Potshots at Orthodoxy

Although WAP spends a lot of time on side issues like "the Deep," it never has a thorough and organized session on Jesus Christ. But it does take an occasional potshot at evangelical teaching about Jesus Christ while expounding on unrelated topics. For instance, it imposes its "Jesus Christ is not God" teaching in passing in several segments. PFAL did not do this because when it was filmed, Wierwille hadn't yet floated this "new" idea. WAP (Although Wierwille did take potshots at other evangelical teachings.) For example, WAP takes a potshot at the preexistence of Christ at the beginning of its extended section on creation and the Deep (p. 22-23).

A bizarre example of another potshot is WAP's quotation of Colossians 2:9, "in Christ all the fulness of deity lives in bodily form." The word "deity" (Greek theotatos) clearly refers to God's nature. The KJV uses the word "Godhead." WAP ignores the true meaning of the Greek and instead resorts to dissecting the English word "Godhead." WAP says this means that the Head God, the Father lived in Christ, while the other God (Satan) stayed away. "Godhead" doesn't mean "Head God" anymore than "Diamondhead" means the Head Diamond. Wierwille also used this method of reading new meanings into English words even though they have no place whatsoever in the Biblical text.



How Classes are Held

The Directors of TWI have established rules by which "the Way class" must be run. Classes are run concurrently in the USA on a definite schedule. There is a October/November class, a March/April class and a July/August class. Every Way Corps branch coordinator is responsible to organize and run a class at each of these times every year, though no one actually hits this goal. Most average one or two a year, and some areas run no classes for a year or two.

There are minimum class sizes for the WAP, organized in two tiers. Small branches of 50 people/3 fellowships or less, need a minimum of 5 new students to take the class. Large branches, anything above 50 people and 3 fellowships need a minimum of 7 students. Most branches are the smaller size. Minimum age for students is age 12. Students under 18 need parental authorization. The registration fee is $100. Students (23 and under, still at home) get a discounted rate of $50. People must be active in a Way fellowship in order to be allowed to take the class, which is a rule instituted by Martindale after TWI's implosion. Overall, this indicates a very small number of new recruits every year, which may not even cover attrition.
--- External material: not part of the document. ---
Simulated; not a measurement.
{"formula": "Cu3NbS4", "space_group": "P-43m", "property": "point defect", "of": {"defect": "P on S's site"}, "method": {"name": "r²SCAN supercell at one k-point, searched from several starting structures in PBEsol, corrected for its size, and set against HSE06's band edges", "program": "VASP 6.6.1, with our DFT code for the band edges and the permittivity, and pydefect 0.10.1 for the correction", "known_error": "Twenty-four acceptors' levels were 0.26 eV from measured ones on average, and mostly too deep; formation energies were 0.5 eV off for Schottky and Frenkel pairs, nearly all in halides, and a like calculation of neutral oxygen vacancies was 0.8 eV off."}, "notes": ["Charges from +1 to −1 were calculated, in a supercell of 48 atoms whose images lie 9.5 Å apart. There, at one mean-value k-point, away from Γ, VASP relaxed seven defect structures with PBEsol, and then, with r²SCAN, the best at each charge that the defect held. A relaxation stops, often at its first step in the second functional, once it is predicted to gain under 4 meV more in the first or 8 meV in the second, and that gain is counted. One that runs out of steps may have up to 50 meV left. The size correction (after Kumagai and Oba) uses a static permittivity of 6.4.", "The remaining notes are on the crystal's structure and ground state.", "r²SCAN puts Cu's and Ag's filled d levels too high, so such a compound's gap is typically 0.6 to 1.1 eV too narrow, and can close."], "caution": "Some of these results are doubtful; see the notes after them.", "structure": {"cell": {"a": 5.485}, "sites": [["Cu", "3c", 0, 0.5, 0.5], ["Nb", "1b", 0.5, 0.5, 0.5], ["S", "4e", 0.2568, 0.2568, 0.2568]], "relaxed_in": "r²SCAN", "starting_structure": "a measured one from the Crystallography Open Database"}, "values": {"host_band_gap_eV": 2.63, "stable_charges": [0, -1], "further_charges_may_be_stable": true, "transition_levels": [{"charges": "0/-1", "above_valence_band_eV": null, "below_conduction_band_eV": null}], "formation_energy_with_fermi_level_at_valence_band_top_eV": {"+1": 1.53, "0": null, "-1": 2.46}, "formation_energy_with_fermi_level_in_mid_gap_eV": 1.14, "growth_for_these_energies": {"favours_the_defect": "most", "chemical_potentials_from_elements_at_0_K_eV": {"P": -0.22, "S": -0.76}, "in_equilibrium_with": ["solid Cu₂Nb₃S₆ from our own calculations", "solid Cu₂P from Alexandria", "solid CuP₂ from the Materials Project"]}, "unpaired_electrons": {"0": 1, "-1": 0}}, "ground_state": {"method": "r²SCAN", "program": "our DFT code", "energy_above_hull_meV_per_atom": 0, "magnetic_order": "none"}, "notes_on_the_results": {"notes": ["Aligned by the mean electrostatic potential, HSE06's valence-band top lies 0.63 eV below r²SCAN's, and its conduction-band bottom 0.17 eV above r²SCAN's, whose gap is 1.83 eV with the supercell's settings. Unless it is said below, a deep level stays put while those edges move, so its depth changes by that edge's shift.", "It isn't clear whether one of its orbitals shifts with a band edge from r²SCAN to HSE06, which leaves its donor level (between 2.17 and 2.63 eV below the conduction-band bottom) and its acceptor level (between 0.47 and 1.10 eV above the valence-band top) unsettled.", "At a charge of −1, it has 3 Cu at 2.32 Å and 1 Nb at 2.36 Å, where S had 1 Nb at 2.31 Å and 3 Cu at 2.35 Å. At a charge of 0, with one unpaired electron and 52% of the atoms' spin on three Cu, one P and one S, it has 3 Cu at 2.30 to 2.36 Å and 1 Nb at 2.37 Å, where S had 1 Nb at 2.31 Å and 3 Cu at 2.35 Å.", "At a charge of 0 the defect can capture an electron from the conduction-band bottom, which frees 1.53 eV. Its luminescence isn't settled, since its level (0/−1) turns on whether one of its orbitals moves with a band edge, which is in doubt, so these numbers are only for information. The atoms then move, by 1.0 amu^½ Å in mass-weighted distance, and give 0.05 eV to phonons, so the emission peaks at 1.48 eV. They relax too little within the cell for the phonons' energy to be told from noise, but by a classical estimate the band is 0.12 eV wide at half its height at 300 K. As it came, that energy is 36 meV, for a Huang–Rhys factor of 1.5, which is only for information. The two states' parabolas cross 10.0 eV up, which is the classical barrier to capture without light. Any error in HSE06's gap passes into these energies.", "These numbers aren't settled, and are only for information. With the Fermi level at the valence-band top, the formation energy came out at 1.36 eV at a charge of 0. Counted from the valence-band top, the runs put the level (0/−1) at 1.10 eV.", "With the Fermi level less than 0.17 eV below the conduction-band bottom its energy is below zero, so it would form until it had pushed the Fermi level back.", "At a charge of +1, where it isn't stable, the last carriers may be the band's own, which only so small a cell holds near the defect. Only the nearest neighbours are listed, so longer bonds may be left out. HSE06 often makes so wide a gap too narrow, by a few tenths of an eV or, in the widest, by over 2 eV, so levels may lie further from one edge or both than is given, and one just inside the true gap may be missed. The edges' error also passes into the formation energies of charged states, and of those with a shallow or localised carrier."]}, "run_times": {"this_property": ["Our DFT code, r²SCAN single point (8 atoms, 54 k-points): 7 s on 4 vCPUs (AMD EPYC).", "Our DFT code, HSE06 single point with band energies (8 atoms, 54 k-points, bands at 5 k-points): 41 s on 16 vCPUs (AMD EPYC).", "Our DFT code, r²SCAN single point with band energies (8 atoms, 108 k-points, bands at 4 k-points): 8 s on 4 vCPUs (AMD EPYC).", "Our DFT code, r²SCAN DFPT Γ-point phonons, permittivity and Born charges with their ground state (8 atoms, 5×5×5 k-mesh, further k-points of its own for the field's response): 19 s on 16 vCPUs (AMD EPYC).", "pydefect, finite-size charge corrections, 11 runs: 3 s each on 4 vCPUs (AMD EPYC), summing to 33 s.", "Its runs, timed or not, include those on the perfect crystal, and any on an element, but not those behind its hull of competing phases."]}}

Class materials that come with the fee include - a syllabus, a set of class retemories (memory verses), a one year subscription to The Way Magazine, and four books by V. P. Wierwille: Receiving the Holy Spirit Today, The Bible Tells Me So, The New Dynamic Church, and Christians Should be Prosperous. It does not include the book Power for Abundant Living, which is essentially a transcription of the first four sessions of the PFAL class, nor The Word's Way, which includes Wierwille's version of what came to be two segments of the WAP class on Job. Wierwille plagiarized almost all of Receiving the Holy Spirit Today from books by E. W. Bullinger and J. E. Stiles.
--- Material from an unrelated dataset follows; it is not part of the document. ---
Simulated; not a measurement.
{"formula": "NH4VO(PO4)·H2O", "space_group": "P2_1", "property": "lattice thermal conductivity", "of": {"temperature_K": 600}, "method": {"name": "the phonons' Boltzmann equation with three-phonon, four-phonon and isotope scattering but none by spins, and wave-like tunnelling between branches, on forces from r²SCAN+U+rVV10", "program": "The DFT code, phono3py 4.13 and FourPhonon 1.3, with our own scripts for the force constants", "known_error": "In our tests near 300 K, some in PBEsol, crystals that were too anharmonic for this method or had imaginary modes came out at 0.3 to 4 times the measured value."}, "notes": ["The forces are those of the ferromagnetic state that was calculated, at 0 K. Heat that the spins carry is left out, and so is their scattering of phonons. That scattering would lower the lattice's part, above all where the spins are disordered. In our test at 300 K, MnF₂, MnO and MnTe, and NiO and Fe₂O₃ with a U, came out at 0.7 to 1.4 times their measured conductivities, but Cr₂O₃ at 3.4 times.", "An element's sites are numbered in the order in which the structure lists them.", "Wavevectors q are in the reciprocal axes of the conventional cell.", "The remaining notes are on the crystal's structure and ground state.", "r²SCAN+U+rVV10 can choose the wrong magnetic order, or give one to a crystal that really has none.", "A U can give moments to a compound with one d electron that really has none, as it does the metal SrVO₃, and VO₂, whose ions really pair."], "caution": "Some of these results are doubtful; see the notes after them.", "values": {"conductivity_W_per_m_K": null}, "structure": {"cell": {"a": 7.666, "b": 4.715, "c": 8.42, "beta": 117.31}, "sites": [["N", "2a", 0.1391, 0, -0.1332], ["H", "2a", 0.0676, 0.0411, 0.419], ["H", "2a", 0.0128, 0.9752, 0.7514], ["H", "2a", 0.1316, 0.18, -0.0665], ["H", "2a", 0.1573, 0.8212, -0.0542], ["H", "2a", 0.243, 0.9339, 0.3807], ["H", "2a", 0.2566, 0.0206, 0.8392], ["V", "2a", 0.3534, 0.4099, 0.5885], ["P", "2a", 0.3867, 0.4648, 0.2198], ["O", "2a", 0.1915, 0.5098, 0.0603], ["O", "2a", 0.1812, 0.1007, 0.4019], ["O", "2a", 0.155, 0.5457, 0.5769], ["O", "2a", 0.3923, 0.5987, 0.396], ["O", "2a", 0.4371, 0.1483, 0.2463], ["O", "2a", 0.4418, 0.133, 0.7852]], "relaxed_in": "r²SCAN+U+rVV10 (U = 1 eV on V)", "starting_structure": "a measured one from the Crystallography Open Database"}, "ground_state": {"method": "r²SCAN+U+rVV10", "program": "dft", "energy_above_hull_meV_per_atom": 19, "magnetic_order": "ferromagnetic", "kind_of_order_is_decided_in_this_method": false}, "notes_on_the_results": {"notes": ["The conductivity isn't settled, since the calculation gives its phonons a mean width of 61.2% of their frequencies, counting none as over 100%, which is too wide for the method, whose limit is 8%. That width may be the method's error, since the crystal has stiff bonds, with phonons up to 3559 cm⁻¹, and where such bonds swing, as in a molecular ion, this method can overstate four-phonon scattering. Without four-phonon scattering, whose calculated rates are unsure once they are so high, the mean width would be 6.2%. The fitted force constants give no imaginary phonon.", "Much of the heat would pass by tunnelling between modes, which this method overestimates in a crystal of weakly bound layers, chains or molecules. The solution itself came to 2.23 W/(m K), as a mean over directions. That and the figures below may be far off, and count as no values. In our tests, crystals that were too anharmonic mostly came out at 0.4 to 0.9 times their measured conductivities, but CuI at 4 times. The force constants were fitted to the forces in 142 randomly displaced supercells, with Born charges found by perturbation theory with PBEsol+U, on the crystal as relaxed in that, with a U of 2.4 eV on V.", "By direction, the solution came to 2.37 W/(m K) along a, 2.37 along b and 1.96 along c. The lowest isn't settled, since much of it is tunnelling between modes, which this method overestimates across weakly bound layers or chains. The middle principal value, 2.37, may be too high, since 92% of it is tunnelling between modes, which this method overestimates across weakly bound chains or molecules.", "The heat capacity is 3.20 MJ/(m³ K). In displacements as large as classical thermal motion's, the cubic forces are 23% of the harmonic ones. The strongest bonds set that figure, which says little of a loosely held atom. Over all the modes, most of which carry little heat, the phonons' widths are on average 61.2% of their frequencies, and would be 6.2% without four-phonon scattering. Four-phonon collisions make 68% of the scattering of those that carry the heat.", "Half of the heat is carried by phonons below 87 cm⁻¹, and nine tenths below 1081, in a spectrum that reaches 3559 and whose widest gap runs from 1737 to 3004. Half is carried by free paths of over 0.61 nm, in modes that hold 1.5% of the heat capacity. Half is carried by phonons that are faster than 2.4 km/s, and half by those that live longer than 0.26 ps. These medians follow whichever modes still carry the heat, so more scattering can raise them.", "By frequency, in steps of 200 cm⁻¹ from zero, the shares of the heat are 65, 3, 1, 1, 6 and 23%, with 1% above 1200. By branch, counted from the lowest at each wavevector, the first 6 carry 12, 17, 20, 6, 5 and 1%, and the other 84 together 41%.", "These are the 8 modes with the largest shares of the heat on this mesh of 175 wavevectors, each with its number of equivalent wavevectors, its frequency, speed and lifetime, and their joint share: branch 3 at q = (1/5, 0, −1/5), ×2, 56 cm⁻¹, 5.5 km/s, 0.98 ps, 7.7%; branch 3 at q = (1/5, 0, 0), ×2, 54 cm⁻¹, 5.8 km/s, 0.54 ps, 4.7%; branch 2 at q = (1/5, 1/7, −1/5), ×4, 53 cm⁻¹, 3.4 km/s, 0.58 ps, 3.2%; branch 2 at q = (1/5, 1/7, 0), ×4, 51 cm⁻¹, 3.5 km/s, 0.44 ps, 2.6%; branch 1 at q = (0, 1/7, 0), ×2, 20 cm⁻¹, 2.4 km/s, 1.3 ps, 2.4%; branch 1 at q = (0, 1/7, 1/5), ×4, 16 cm⁻¹, 3.5 km/s, 0.31 ps, 1.8%; branch 2 at q = (1/5, 2/7, 0), ×4, 67 cm⁻¹, 3.1 km/s, 0.39 ps, 1.4%; branch 2 at q = (0, 2/7, 1/5), ×4, 60 cm⁻¹, 3.1 km/s, 0.32 ps, 1.1%. The modes nearest Γ also stand for the longer waves that the mesh misses, so their shares, and those of the lowest frequencies, depend on the mesh. The four-phonon rates are sampled at random, so the lifetime and share of a mode that is scattered mostly that way can be far off.", "It would be 35% higher without four-phonon scattering, the same with one isotope of each element, and the same by relaxation times, which treat every collision as resisting the flow. Tunnelling between modes gives 95% of it, or 2.1 W/(m K), which is left out of the shares of the heat above. In grains of 100 nm, whose walls scatter every phonon, it is 2.23 W/(m K), or 100% as much. That includes 2.1 W/(m K) of tunnelling, which was calculated again with the walls' scattering added to the modes' widths. Of the heat in those grains, tunnelling aside, half is carried below 88 cm⁻¹ and nine tenths below 1081, and the lowest three branches carry 48%. Tunnelling isn't calculated again for the mean values without four-phonon scattering and with one isotope of each element, but is held at 2.1 W/(m K).", "By the fitted force constants, the lowest optical mode at Γ is 74 cm⁻¹, with 62% of its kinetic energy on O (16% on O3 and 15% on O1), 17% on P and 15% on V; and the lowest mode of the waves that double the cell, at q = (1/2, 0, 1/2), is 31 cm⁻¹, with 49% of its kinetic energy on O (11% on O6), 27% on V and 17% on P. Under 40 cm⁻¹ the fit can be off by tens of cm⁻¹, and can hide a weak instability. A mode can be low because its atoms are heavy, so these shares needn't show which atom is held most loosely.", "At 600 K its phonons are strongly damped. Heat then also shifts their frequencies, which is left out, and can change the value by a third or more. The widths and the four-phonon share may be too high, and the conductivity too low, since the crystal has stiff bonds, with phonons up to 3559 cm⁻¹, and where such bonds swing, as in a molecular ion, this method can overstate four-phonon scattering. Hydrogen's zero-point motion is large, and its effect on the force constants is left out. In our test, r²SCAN gave LiH 1.5 times its measured conductivity, and NaH 3 times a pressed pellet's.", "A separate calculation of its harmonic spectrum, by frozen waves, found no imaginary mode at its own wavevectors.", "The remaining notes are on the crystal's structure and ground state.", "The crystal's relaxation moved far from the starting structure.", "Its cell's a ends 13% longer than in the measured structure from which it began, which is beyond the usual error.", "The magnetic order is undecided, since the lowest states are too close to rank with confidence."]}, "run_times": {"this_property": ["Drawing of randomly displaced supercells: 8 s on 4 vCPUs (AMD EPYC).", "r²SCAN+U+rVV10 single point, 146 runs (spin-polarised): from 11 s (120 atoms, 2 k-points) to 69 s (150 atoms, 6 k-points) on 16 vCPUs, summing to 73 min.", "PBEsol+U single point, 2 runs (30 atoms, 45 k-points, spin-polarised): 18 to 28 s each on 4 vCPUs.", "PBEsol+U search for the lowest filling of the orbitals (30 atoms, 12 k-points, spin-polarised, light settings): 21 s on 4 vCPUs (Intel Xeon).", "PBEsol+U relaxation, 3 runs (30 atoms, spin-polarised): from 10 s (36 k-points, 2 steps) to 41 s (45 k-points, 14 steps) on 16 vCPUs (AMD EPYC), summing to 82 s.", "PBEsol+U single point with band energies, 2 runs (30 atoms, 140 k-points, spin-polarised): 40 s (bands at 66 k-points) and 49 s (bands at 94 k-points) on 16 vCPUs.", "PBEsol+U DFPT permittivity and Born charges with their ground state (30 atoms, 50 k-points, further k-points of its own for the field's response, spin-polarised): 51 s on 16 vCPUs (Intel Xeon).", "phono3py and FourPhonon, phonon Boltzmann transport with three-phonon scattering and randomly sampled four-phonon processes, after a fit of force constants to given forces (30 atoms, 175 three-phonon q-points): 23 min on 32 vCPUs (Intel Xeon).", "Together these used 33 vCPU-hours."]}}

In TWI "moving the Word" means running these classes, not sharing the Gospel. Now as in the past, there is a lot of emphasis on "signing people up for the class" and pressure on the fellowship coordinators to run classes. Several other classes are scheduled throughout the year - the Intermediate Class (January/May), Dealing with the Adversary (as needed), and the new "Advanced Studies" classes including Keys to Biblical Research and a family class. Each class has a separate fee. The Foundational WAP class is a prerequisite for all other classes and for purchasing materials from TWI, so TWI sales and everything else in the calendar hinges on running the WAP.